The entire complexion, and in many respects, the well being of society, depends on the deportment of its different members, to each other. It behoves the master to be kind to the servant, the servant to be respectful and obedient to his master; the young and inexperienced to defer to the aged and experienced; the ignorant to attend to the admonitions of the wise, and the unpolished to respect the tastes and habits of the refined.

In other countries, where positive ordinances create social distinctions in furtherance of these ends, it is believed they cannot be obtained in any other manner; but it is to be hoped that America is destined to prove, that common sense and the convictions of propriety and fitness, are as powerful agents as force. The servility and arrogance of a highly artificial social scale are not to be desired, but, having positive social facts, also, which cannot be dispensed with, it is vain to resist them. Civility and respect, are the sure accompaniments of a high civilization, and the admission of obvious facts is an indispensable requisite of common sense, as their denial is evidence of infatuation and folly.

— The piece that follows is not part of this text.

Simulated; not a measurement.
{"film": "amorphous In–Ga–Zn oxide (In:Ga:Zn = 10:1:1)", "defect": "one added H", "method": "Plane-wave PAW DFT in VASP 6.6.1, with the potentials In_d, Ga_d_GW, Zn, O and H, at 450 eV, in a periodic amorphous cell of about 72 metal atoms, made self-consistent at the one k-point (¼, ¼, ¼). Each run begins with a rough one in PBEsol, which in a charged cell gives a BRMIX warning, as it starts from neutral atoms. Every run is a single point at a structure that r²SCAN relaxed in our DFT code, in a cell that a learned potential had quenched. A defect's structure is a minimum from a search about one site. It needn't be the lowest there, nor its charge the stable one. The cell has one defect for about 100 O, and a uniform background cancels any charge. Its O are matched to the perfect film's by the least movement, which also names any vacant site, and a distance from the defect is from the nearest of that site and its H. r²SCAN and LAK are meta-GGAs, and HSE06 is a screened hybrid. A shift is a core electron's binding energy, as XPS sees it, less its element's mean in the perfect cell. An initial-state shift has no hole, and is that of the depth of r²SCAN's 1s level, for the metals too. A shift with the hole comes from the cost in total energy of taking an electron from one atom's O 1s, In 3d, Ga 2p or Zn 2p shell and out of the cell, while the valence electrons relax, without spin, and the atoms and the other core electrons are held. That cost less the 1s level's depth is set against its mean over eight O, or two atoms of that metal, drawn at random from the perfect cell, and the difference is added to the initial-state shift. A defect's cell is aligned with the perfect one on the levels of the half of the atoms that lie furthest from the defect. The atoms described are any hydroxyl's O, the nearest metal to any H on metal and, where electrons are trapped, the nearby metal or pair of metals whose spheres gain most s electrons in r²SCAN. Beside an H, those must also match the metals that hold the electrons in our DFT code. In a few per cent of traps, the second metal so chosen holds little of them. If that leaves no O or no metal, the most changed one is added, which is that within 4 Å whose 1s level the defect moves most, up or down. In, Ga and Zn count as bonded to O within 2.65, 2.35 and 2.5 Å, and to H within 2.45, 2.2 and 2.25, and H to O within 1.3.", "film's_making": "The film is modelled by 7 cubic, periodic and stoichiometric cells of 177 atoms, with no surface and no hydrogen of their own. A learned potential cooled each from a melt, at 30 K/ps from 1,900 to 700 K, at no pressure. Most compositions were cooled more slowly, but those like this one then tend to crystallise. 1 more of this film's cells was dropped for beginning to crystallise. r²SCAN relaxed the cells to zero pressure, though a cube keeps a shear stress of about 1 GPa, and aged them: it put a vacancy (neutral, and +2) or a proton at each O, or a hydride beside each metal atom, relaxed, undid that and relaxed again, and kept any form that was over 0.04 eV lower with no O–O or metal–metal bond. A wider search can still find lower ones. A sputtered or ALD film isn't made so, and its structure may differ.", "known_errors": "An initial-state shift can have the wrong sign beside a defect: in our first 450 or so defects, r²SCAN's hole added 0.4 to 1.0 eV at a hydroxyl, and took 0.3 to 1.0 eV from a metal with trapped electrons, 0.2 ± 0.1 from a hydride's metal and 0.1 ± 0.2 from an O beside a vacancy. Beside a charged defect that was alone, with no free carriers, the shifts would be roughly 0.2 eV higher for each positive charge and lower for each negative one, which can be 100% of them, and that isn't added. The few drawn atoms leave the zero of the shifts with a hole unsure by about 0.04 eV, or 8% of a shift of 0.5 eV. In five defects' cells, a cutoff of 600 eV or four k-points moved r²SCAN's shifts by at most 0.01 eV, or 2% of their mean size. Between gases, such shifts were within about 5% of those of PySCF with all electrons, though each metal had only two or three gases. No larger cell was tried, and no second code has repeated a film.", "lab_check": "Against hydroxyls' measured O 1s shifts in eight crystalline hydroxides and oxyhydroxides, r²SCAN's were 13% (0.15 eV) off on average, mostly too small, which passes our bar of 25%. LAK's were 11% off, and HSE06's 12%. In amorphous InGaZnO₄, ZnGa₂O₄ and ZnAl₂O₄, seven separations of O 1s from a metal's line, less the same in that metal's own oxide, were 78% (0.19 eV) off in r²SCAN, which misses that bar, though the sources themselves scatter by about 0.3 eV. The shifts of metal–metal bonds in GaSe and InSe had the right sign and were 33% too small, but are too few for a test. No shift at a vacancy or a hydride was checked.", "series": "XPS shifts: added H atoms in amorphous In–Ga–Zn oxide (In:Ga:Zn = 10:1:1)", "cell": {"name": "cell 2, site 94", "atoms_with_no_defect": "In60 Ga6 Zn6 O105", "side_Å": 13.31, "film's_density_g/cm³": 6.57}, "charge": "−1", "hydrogen_is": "a hydroxyl", "atoms_within_4_Å_of_the_defect_or_described_below,_by_their_numbers_in_this_cell,_xyz_in_Å": "H 177: 0.00 0.00 0.00; O 142: -0.96 0.21 0.09; O 94: 1.82 -0.38 -0.46; Ga 60: -1.25 1.68 -1.16; O 146: 0.29 -2.02 1.84; In 25: -1.64 -1.16 1.94; O 86: 0.41 2.06 -1.99; In 42: -2.11 -1.50 -1.46; O 150: -1.83 0.38 -2.35; O 161: -0.19 -2.48 -1.78; In 16: 2.37 -1.37 1.40; In 30: 2.42 1.47 -1.21; O 129: -1.48 0.67 2.77; O 173: 1.96 2.55 0.52; O 152: -2.06 -2.56 0.43; In 13: 2.07 -2.02 -1.80; In 2: -0.08 -3.57 0.15; In 35: -1.90 2.50 1.80; In 40: -0.16 0.58 -3.65; O 109: 2.29 0.10 2.96; O 138: 2.06 -3.22 0.06; O 176: 1.43 -0.76 -3.47; In 45: 0.26 3.83 0.54", "about_this_form": ["Its H is bonded as at charge +1, and metals nearby trap the two further electrons. In HSE06 such forms nearly always lie over their site's form at +1, even with the Fermi level at the conduction edge.", "The film doesn't go back once this defect is undone, so its changes include a lasting rearrangement."], "atoms": [{"line": "O 1s of atom 142", "is": "a hydroxyl's O", "neighbours_(and_how_many_O_each_metal_has)": "Ga at 1.95 Å (4 O), In at 2.40 Å (6 O), In at 2.58 Å (6 O); H at 0.989 Å", "from_the_defect_Å": 0.99, "in_the_perfect_film": "Ga at 1.82 Å (4 O), In at 2.04 Å (5 O), In at 2.08 Å (5 O)", "moved_from_there_Å": 2.3, "initial-state_shift_in_r²SCAN_eV": 0.67, "of_which_the_change_from_the_perfect_film_eV": 0.37, "shift_with_the_hole_eV": {"r²SCAN": 1.34, "LAK": 1.46, "HSE06": 1.34}}, {"line": "In 3d of atom 35", "is": "a metal with a share of the trapped electrons", "neighbours": "O at 2.11, 2.23, 2.25 and 2.27 Å; nearest metal In at 2.83 Å", "from_the_defect_Å": 3.62, "in_the_perfect_film": "O at 2.04, 2.10, 2.14, 2.16 and 2.17 Å; nearest metal Zn at 2.99 Å", "moved_from_there_Å": 0.32, "s_electrons_gained_in_r²SCAN": 0.11, "initial-state_shift_in_r²SCAN_eV": 0.44, "of_which_the_change_from_the_perfect_film_eV": 0.31, "shift_with_the_hole_eV": {"r²SCAN": -0.14, "LAK": -0.16, "HSE06": -0.18}}, {"line": "In 3d of atom 45", "is": "a metal with a share of the trapped electrons", "neighbours": "O at 2.10, 2.13, 2.16 and 2.35 Å; nearest metal In at 2.83 Å", "from_the_defect_Å": 3.87, "in_the_perfect_film": "O at 2.05, 2.08, 2.09, 2.10 and 2.33 Å; nearest metal Ga at 3.10 Å", "moved_from_there_Å": 0.44, "s_electrons_gained_in_r²SCAN": 0.08, "initial-state_shift_in_r²SCAN_eV": 0.38, "of_which_the_change_from_the_perfect_film_eV": 0.22, "shift_with_the_hole_eV": {"r²SCAN": -0.12, "LAK": -0.16, "HSE06": -0.15}}], "other_atoms_within_4_Å": {"columns": "the atom (and its neighbours), its distance from the defect in Å, its initial-state shift in r²SCAN, and the change in that from the perfect film, in eV", "rows": ["O 94 (In3) 1.92 -0.18 0.21", "Ga 60 (4 O) 2.39 0.58 0.43", "O 146 (In4) 2.75 -0.37 -0.08", "In 25 (6 O, was 5 O) 2.80 -0.06 -0.16", "O 86 (In3Ga) 2.89 0.40 -0.03", "In 42 (6 O, was 5 O) 2.97 -0.14 -0.05", "O 150 (In2Ga) 3.00 -0.19 -0.36", "O 161 (In4) 3.06 0.15 0.01", "In 16 (6 O) 3.07 -0.76 -0.03", "In 30 (5 O) 3.08 0.20 -0.01", "O 129 (In3) 3.21 -0.26 -0.23", "O 173 (In3) 3.26 -0.01 -0.03", "O 152 (In3Zn) 3.32 -0.18 -0.12", "In 13 (6 O) 3.41 -0.36 0.07", "In 2 (7 O, was 6 O) 3.57 -0.21 -0.03", "In 40 (5 O) 3.70 -0.22 -0.08", "O 109 (In3) 3.75 -0.32 -0.06", "O 138 (In4) 3.83 -0.14 -0.06", "O 176 (In3) 3.83 -0.22 0.07"]}, "initial-state_shifts_in_r²SCAN_of_the_cell's_104_O_other_than_a_hydroxyl's": {"mean_change_from_the_perfect_film_of_the_11_within_4_Å_eV": -0.06, "greatest_eV": {"here": 1.02, "at_the_same_sites_in_the_perfect_film": 1.03}, "number_over_+0.8_eV": {"here": 1, "at_the_same_sites_in_the_perfect_film": 2}}, "rough_addition_to_the_shifts_beside_the_defect_if_it_were_alone,_with_no_background_or_free_carriers,_as_a_point_charge_in_the_film's_calculated_static_permittivity_eV": -0.18, "mean_seconds_for_one_hole_on_16_vCPUs,_with_the_last_two_starting_from_r²SCAN's_orbitals": {"the start in PBEsol": 305, "r²SCAN": 453, "LAK": 561, "HSE06": 3182}, "run_times": ["r²SCAN ground state, with core levels and field gradients, in VASP, 2 runs (177 to 178 atoms): 630 to 707 s each on 16 vCPUs (Intel Xeon).", "single points with a core hole in r²SCAN, then LAK, then HSE06, in VASP, 3 runs (178 atoms): 3,336 to 5,268 s each on 16 vCPUs (AMD EPYC).", "LAK ground state, with core levels and field gradients, in VASP (178 atoms): 883 s on 16 vCPUs (Intel Xeon).", "HSE06 ground state, with core levels and field gradients, in VASP (178 atoms): 3,793 s on 16 vCPUs (AMD EPYC)."]}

There is a moral obligation in every man to conduct himself with civility to all around him. Neither are his particular notions of what is proper, to be taken as an excuse for his rudeness and insults. Refinement and the finesse of breeding are not expected from the majority, but none are so ignorant, in this country, as not to distinguish between what improper and what is improper in deportment.

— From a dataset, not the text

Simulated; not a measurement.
{"step": "SiH2Cl2* → SiHCl2* + H*", "covered_by": "Si*, 12 in the cell, or 8.8 a nm²", "face": "C54-TiSi₂(111)", "about": "Part of a network of reactions for the thermal atomic layer deposition of TiSi2 on itself. The slab was cut from the crystal at rev-vdW-DF2's lattice (a = 4.805, b = 8.267, c = 8.541 Å), and is 6.9 Å thick, with its lowest 42% of atoms held and Si outermost. In rev-vdW-DF2 it had the lowest surface energy of 26 endings of 9 low-index faces that aren't polar, each in its smallest cell, at chemical potentials midway between those of the film's equilibria with its two neighbouring solids. In rev-vdW-DF2's tests of this slab with Cl, CO and an adatom, a finer k-mesh than the energies' moved an energy of adsorption by up to 0.01 eV (1.1%), a wider cell (where the site was the same) by 0.006 eV (0.5%), and more held layers by 0.04 eV (3.5%), where the percentages are of those energies' mean size. The film is taken to be this form of the crystal, though it may grow in another, or be amorphous.", "method": "Plane-wave PAW DFT in our DFT code. rev-vdW-DF2 made the structures and vibrations, from starts that learned potentials proposed, and r²SCAN+rVV10, optB88-vdW and RPBE are single points on those structures. optB88-vdW is close kin to rev-vdW-DF2, so their agreement shows little. RPBE has no dispersion, so it binds large fragments too weakly, to the slab and to each other. A star marks what is adsorbed. Energies are electronic, with no zero-point energy unless they say so. PET-MAD ran with D3 dispersion. The slab is Ti24Si48, with its lowest 30 atoms held, in a cell of 1.36 nm² by 25 Å, with a dipole correction. Its k-mesh is 2×2 shifted for structures and 3×3 for energies, which are extrapolated from a Gaussian smearing of 0.2 eV. Each energy had a search for lower electronic states. rev-vdW-DF2's also tested for a magnet, and the other methods have spin only where it found one. In a bond or a structure the slab's atoms are marked (s) and the layer's (l), and z is from the slab's highest atom under the layer alone. Atoms count as bonded within 1.22 times the sum of their covalent radii plus 0.1 Å, and hollows of different stacking aren't told apart. The layer serves as the surface. Its atoms stay near their places in the lowest arrangement found in which all touch the slab, and none of the slab's moves by over about 1.8 Å. Each energy is taken against that layer alone. Whatever the equation names is added to the whole layer. Whether such a layer would form, or last at a process's temperature, isn't tested here. Each reactant and product is at its lowest found, in a cell of its own with the whole layer. A lower form of SiH2Cl2* may lie behind a barrier.", "the_layer_alone_in_rev-vdW-DF2": {"copies_by_their_bonds": {"Si to 4 Si and 2 Ti": 6, "Si to 2 Si and 1 Ti": 6}, "contacts_of_bonding_length_between_copies": {"Si–Si": 12}, "it_rebuilds_the_face": "It moves atoms of the slab by up to about 1.2 Å."}, "search": "The learned potential PET-MAD began 18 scans and 40 guesses with the bonds half made, and refined the lowest. DFT tried 3 of its lowest paths, and a lower one may exist. Moves between sites are taken to be faster than the step.", "known_errors": ["Against 15 barriers of small molecules on Ru, Rh, Ir and NiAl, derived from measurements (three are those of functionals that match molecular beams, one of them RPBE), the mean absolute error was 0.41 eV (46% of the mean size) in rev-vdW-DF2, 0.50 (55%) in r²SCAN+rVV10, 0.35 (39%) in optB88-vdW and 0.16 (18%) in RPBE. On average rev-vdW-DF2 put the 7 from the gas 0.56 eV (77%) too low, the 5 splittings on the surface 0.29 eV (31%) too low and the 3 recombinations 0.28 eV (22%) too high. In rev-vdW-DF2, 29 differences between them of over 0.2 eV (0.87 on average) were 58% off, and 86% had the right sign. So rev-vdW-DF2 missed our pass mark (0.2 eV and 25%, with differences under 50% off and 85% right in sign). RPBE met it. Trends between faces are barely tested. No measured case had a halogen, a precursor or a large ligand, or was on Mo or a silicide.", "That check is of clean faces. Among spectators only two values were checked, water's binding among O on Ru and CO's barrier to burning among O on Rh (with 0.44 of a layer, against the measured 0.5), and the mean absolute error was 0.18 eV (20% of the mean size) in rev-vdW-DF2, 0.33 (37%) in r²SCAN+rVV10, 0.18 (21%) in optB88-vdW and 0.27 (30%) in RPBE. These are too few for a pass.", "A lower arrangement may exist. For 28 of 280 early fragments on covered faces, a saddle's descent lay over 0.07 eV below the search's state: for two large precursors by about 1 eV, or a third of their binding, and otherwise by up to 0.4 eV.", "Of 161 random states and tops on covered faces, a search twice as long from another seed found one lower by over 0.1 eV for 29 (18%), by 1.12 eV at most, and only a higher one for 25. It found one for 1 of the 2 that had none.", "In 14 random cases with no spin in the narrower cells, VASP's r²SCAN+rVV10 gave the saddles' heights over their two ends within 0.008 eV of this program's on average (1.0% of their mean size), and 0.04 eV at worst."], "outcome": "The top is a saddle that was converged on DFT's forces, with a negative curvature along its mode. DFT relaxations from its two sides gave the structures before and after it.", "top_above_the_reactants_eV": {"covered": {"rev-vdW-DF2": 0.89, "r²SCAN+rVV10": 0.9, "optB88-vdW": 0.97, "RPBE": 1.08, "range": "0.19 eV, 20% of their mean size (0.08 eV without RPBE)"}}, "top_above_the_free_molecule_eV": {"covered": {"rev-vdW-DF2": 0.52, "r²SCAN+rVV10": 0.54, "optB88-vdW": 0.52, "RPBE": 1.29, "range": "0.77 eV, 107% of their mean size (0.02 eV without RPBE)", "signs": "agree"}}, "top_above_the_products_eV": {"covered": {"rev-vdW-DF2": 1.44, "r²SCAN+rVV10": 1.61, "optB88-vdW": 1.45, "RPBE": 1.55, "range": "0.17 eV, 11% of their mean size (0.17 eV without RPBE)"}}, "reaction_energy_eV": {"covered": {"rev-vdW-DF2": -0.55, "r²SCAN+rVV10": -0.71, "optB88-vdW": -0.48, "RPBE": -0.47, "range": "0.24 eV, 43% of their mean size (0.23 eV without RPBE)", "signs": "agree"}, "clean": {"rev-vdW-DF2": -0.51, "r²SCAN+rVV10": -0.47, "optB88-vdW": -0.53, "RPBE": -0.44}}, "rates": {"about": "By transition-state theory, at kT/h over the highest in free energy of the top and the two sides, with no tunnelling, diffusion or count of equivalent paths. Where two fragments meet, a constant is per site, and is to be multiplied by both coverages. The adsorbate's atoms vibrate harmonically on a rigid slab, with imaginary modes and those under 50 cm⁻¹ raised to that, which understates the entropy of what is loosely bound. They leave out the layer's own vibrations and the entropy of its arrangements.", "°C": [200, 300, 400], "forward": {"rev-vdW-DF2_zero_point_change_to_the_top_eV": -0.1, "rev-vdW-DF2_prefactor_over_the_top_at_300_°C_per_s": "6.7e+11", "log10_rate_constant_per_s": {"rev-vdW-DF2": [3.4, 4.9, 6.0], "r²SCAN+rVV10": [3.3, 4.8, 5.9], "optB88-vdW": [2.5, 4.2, 5.4], "RPBE": [1.4, 3.2, 4.5], "range": [2.0, 1.7, 1.5], "range_without_RPBE": [0.9, 0.7, 0.6]}}, "backward": {"rev-vdW-DF2_zero_point_change_to_the_top_eV": -0.07, "rev-vdW-DF2_prefactor_over_the_top_at_300_°C_per_s": "5.5e+12", "log10_rate_constant_per_s": {"rev-vdW-DF2": [-1.8, 0.7, 2.6], "r²SCAN+rVV10": [-3.6, -0.7, 1.3], "optB88-vdW": [-2.0, 0.6, 2.5], "RPBE": [-3.0, -0.2, 1.7], "range": [1.8, 1.4, 1.3], "range_without_RPBE": [1.8, 1.4, 1.3]}}, "from_the_gas": {"about": "Of an ideal gas that is trapped at every collision, and then either leaves or takes this step, on 15 sites a nm².", "collisions_per_site_and_s_at_10_Pa": [8000.0, 7300.0, 6700.0], "log10_chance_per_collision": {"rev-vdW-DF2": [-8.9, -7.9, -7.1], "r²SCAN+rVV10": [-9.1, -8.1, -7.3], "optB88-vdW": [-8.9, -7.8, -7.1], "RPBE": [-17.1, -14.6, -12.9], "range": [8.2, 6.8, 5.8], "range_without_RPBE": [0.2, 0.3, 0.2]}}}, "in_rev-vdW-DF2": {"apart": {"SiH2Cl2*": "no bond to the slab", "SiHCl2*": "Si to 1 Si", "H*": "H to 1 Si"}, "along_the_path": {"before": {"eV_against_the_top_on_the_structures_mesh": -0.86, "parting_Si2–H4_Å": 1.48, "bonded": "no bond to the slab"}, "top": {"eV_against_the_top_on_the_structures_mesh": 0.0, "parting_Si2–H4_Å": 1.71, "bonded": "Si to 1 Si; H to 1 Si"}, "after": {"eV_against_the_top_on_the_structures_mesh": -1.07, "parting_Si2–H4_Å": 2.92, "bonded": "Si to 1 Si; H to 1 Si"}}, "at_the_top": {"bonds_to_the_slab_Å": {"Si2–Si(l)": [2.63], "H4–Si(s)": [1.8]}, "own_bonds_Å": {"Cl1–Si2": 2.08, "Si2–H3": 1.5, "Si2–H4": 1.71, "Si2–Cl5": 2.11}, "bader_charge_e": -0.35, "bader_charges_e": {"Cl1": -0.74, "Si2": 2.26, "H3": -0.61, "H4": -0.52, "Cl5": -0.73}, "work_function_eV": {"the_layer_alone": 5.03, "with_it": 5.37}, "wavenumbers_cm-1": "268i 33 40 58 91 120 179 435 444 514 626 719 769 1159 2079", "structure_Å": "Cl1 0.00 0.00 3.85; Si2 0.21 1.86 2.94; H3 -0.95 2.65 3.46; H4 -0.67 1.68 1.49; Cl5 1.75 2.97 3.86; Si(l) 1.88 1.10 1.06; Si(s) -1.76 1.11 0.17"}}, "notes": ["On the clean face's lowest proposed path DFT found no saddle, as it only falls towards the products, so there is no top to compare.", "SiH2Cl2* is bound differently on the clean face (Si to 2 Si and 1 Ti; H to 1 Si and 1 Ti), so the two faces' values are of unlike states.", "SiH2Cl2* is taken as it lands from the gas, with no full bond from its Si to the slab. A form with one may be much lower, and may be the one in which it lands on another face.", "In RPBE the reactant lies above the free molecule at this structure, so barriers and rates from that state mean little there."], "doubts": ["Some of these results are doubtful; see the notes after them."], "notes_on_the_results": {"doubts": ["In rev-vdW-DF2 2 of 5 starts of SiH2Cl2* on the clean face didn't stay as they were. The lowest of those became SiHCl2* + H*, 0.19 eV below the given state, which may be short-lived."]}, "run_times": ["a search for a fragment's layers with the learned potential PET-MAD (102 atoms): 2,171 s on 16 vCPUs (AMD EPYC).", "anneals by molecular dynamics, and relaxations with a learned potential, and not DFT (84 atoms): 143 s on one shared H100.", "relaxations with a learned potential, and not DFT (84 atoms): 1 s on one shared H100.", "rev-vdW-DF2 relaxation of a slab in our DFT code, 3 runs (84 atoms): 62 to 87 s each on 16 vCPUs (AMD EPYC, Intel Xeon).", "rev-vdW-DF2 single point on a slab in our DFT code, with a search for lower electronic states, 4 runs (84 to 89 atoms): 19 to 446 s each on 16 vCPUs (AMD EPYC).", "a search for a fragment's poses with the learned potential PET-MAD (89 atoms): 525 s on 16 vCPUs (AMD EPYC).", "a search for a step's saddles with the learned potential PET-MAD (89 atoms): 1,044 s on 16 vCPUs (AMD EPYC).", "rev-vdW-DF2 search for a saddle and its ends in our DFT code, with the learned potential PET-MAD choosing the steps (89 atoms): 1,364 s on 16 vCPUs (Intel Xeon).", "r²SCAN+rVV10 single point on a slab in our DFT code, with a search for lower electronic states, 2 runs (84 to 89 atoms): 125 to 227 s each on 16 vCPUs (AMD EPYC).", "optB88-vdW single point on a slab in our DFT code, with a search for lower electronic states, 2 runs (84 to 89 atoms): 55 to 71 s each on 16 vCPUs (AMD EPYC, Intel Xeon).", "RPBE single point on a slab in our DFT code, with a search for lower electronic states, 2 runs (84 to 89 atoms): 24 to 77 s each on 16 vCPUs (AMD EPYC, Intel Xeon).", "rev-vdW-DF2 force constants of an adsorbate by finite differences in our DFT code (89 atoms): 791 s on 16 vCPUs (Intel Xeon)."]}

Some men imagine they have a right to ridicule what are termed "airs," in others. If it could be clearly established what are "airs," and what not, a corrective of this sort might not be misapplied. But the term is conventional, one man experiencing disgust at what enters into the daily habits of another. It is exceedingly hazardous, therefore, for any but those who are familiar with the best usages of the world, to pronounce any thing "airs," because it is new to them, since what has this appearance to such persons may be no more than a proof of cultivation and of a good tone of manners.

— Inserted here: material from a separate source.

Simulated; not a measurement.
{"formula": "NbVCr", "space_group": "Imma", "property": "surface energy and work function", "of": {"face": "(1 0 1)", "terminations": ["Nb, with Cr at 0.50 Å beneath it as cut", "V2Cr, with Nb at 1.51 Å beneath it as cut"]}, "method": {"name": "r²SCAN on a slab", "program": "dft"}, "notes": ["The cut breaks 27.9 Nb–V (2.89 to 2.92 Å), 13.9 Nb–Cr (2.89 to 2.94 Å), 9.3 V–Cr (2.48 Å), 4.6 Cr–Cr (2.46 Å) and 4.6 Nb–Nb (3.03 Å) bonds per nm², for the two new faces together.", "The slab's two sides differ, so its energy and stress are their means, and any pair of numbers is in the order of the terminations.", "The slab is bare and stoichiometric. A learned potential (PET-OMat) chose its cut and starting positions, from which r²SCAN relaxed it, with its middle held.", "The remaining notes are on the crystal's structure and ground state.", "r²SCAN puts the magnetic metals Cr, Fe and Co too low in energy beside many of their compounds, so one that has been made can seem unstable, most of all where that element is among its competing phases."], "caution": "Some of these results are doubtful; see the notes after them.", "values": {"mean_surface_energy_J_per_m2": null, "work_function_eV": null}, "structure": {"cell": {"a": 4.914, "b": 5.039, "c": 6.996}, "sites": [["Nb", "4e", 0, 0.25, 0.6238], ["V", "4a", 0, 0, 0], ["Cr", "4c", 0.25, 0.25, 0.25]], "relaxed_in": "r²SCAN", "starting_structure": "a calculated one from the Materials Project", "slab": {"atoms": 18, "thickness_A": 12.1, "surface_cell": {"a": 4.96, "b": 4.96, "gamma": 119.0}}}, "ground_state": {"method": "r²SCAN", "program": "dft", "energy_above_hull_meV_per_atom": 23, "magnetic_order": "antiferromagnetic", "kind_of_order_is_decided_in_this_method": false}, "notes_on_the_results": {"notes": ["Those differ slightly, which adds to the error of any difference between the runs, and can by itself fail a check.", "The slab, or the cell that it's set against, may not have kept the crystal's state of spins and orbitals. So its figures are unreliable, and none is given as a value.", "The remaining notes are on the crystal's structure and ground state.", "The magnetic order is undecided, since the lowest states are too close to rank with confidence. DFT often gives a metal weak moments that the real one lacks, so this one's may not be real."], "on_the_method": {"known_error": "None applies, since it gives no value."}}, "run_times": {"this_property": ["The learned potential PET-OMat, first guess at the structure, which DFT may not use (6 atoms): 8 s on 4 vCPUs (Intel Xeon).", "The learned potential PET-OMat, screening and relaxations of candidate slabs, 4 runs (at most 96 atoms): from 31 s (1 face) to 2.8 min (12 faces) on 16 vCPUs, summing to 4.5 min.", "r²SCAN relaxation in a fixed cell, 2 runs (spin-polarised, cell with vacuum, 8 steps): 3.1 min (18 atoms, 64 k-points) and 4.5 min (36 atoms, 32 k-points) on 16 vCPUs (AMD EPYC).", "r²SCAN single point, 12 runs (spin-polarised): from 62 s (6 atoms, 2,057 k-points) to 4.1 min (6 atoms, 2,299 k-points) on 16 vCPUs, summing to 26 min.", "r²SCAN relaxation in a fixed cell, with its SCF unconverged (18 atoms, 64 k-points, spin-polarised, cell with vacuum, 1 step): 11 min on 16 vCPUs (AMD EPYC).", "r²SCAN relaxation in a fixed cell, 2 runs (18 atoms, 64 k-points, spin-polarised, cell with vacuum, 9 steps): 27 to 42 min each on 16 vCPUs (AMD EPYC).", "Together these used 32 vCPU-hours.", "These runs were for 4 cuts of its faces together."]}}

On the other hand, many who have been thrown accidentally and for short periods, into the society of the more refined classes, adopt their usages without feeling or understanding their reasons and advantages, caricaturing delicacy and sentiment, and laying stress on habits, which, though possibly convenient in themselves, are not deemed at all essential by men and women of the world. These affectations of breeding are laughed at, as the "silver-forkisms" of pretenders. To the man of the world it is unnecessary to point out the want of taste in placing such undue stress on these immaterial things, but it may not be unnecessary to the novice in the usages of the better circles, to warn him that his ignorance will be more easily seen by his exaggerations, than by his deficiencies of manner. The Due de Richlieu is said to have detected an impostor by his not taking olives with his fingers.

But these are points of little interest with the mass, while civility and decency lie at the root of civilization. There is no doubt that, in general, America has retrograded in manners within the last thirty years. Boys, and even men, wear their hats in the houses of all classes, and before persons of all ages and conditions. This is not independence, but vulgarity, for nothing sooner distinguishes a gentleman from a blackguard, than the habitual attention of the former to the minor civilities established by custom. It has been truly said, that the man who is well dressed respects himself more, and behaves himself better, than the man that is ill dressed; but it is still more true that the man who commences with a strict observance of the commoner civilities, will be the most apt to admit of the influence of refinement on his whole character.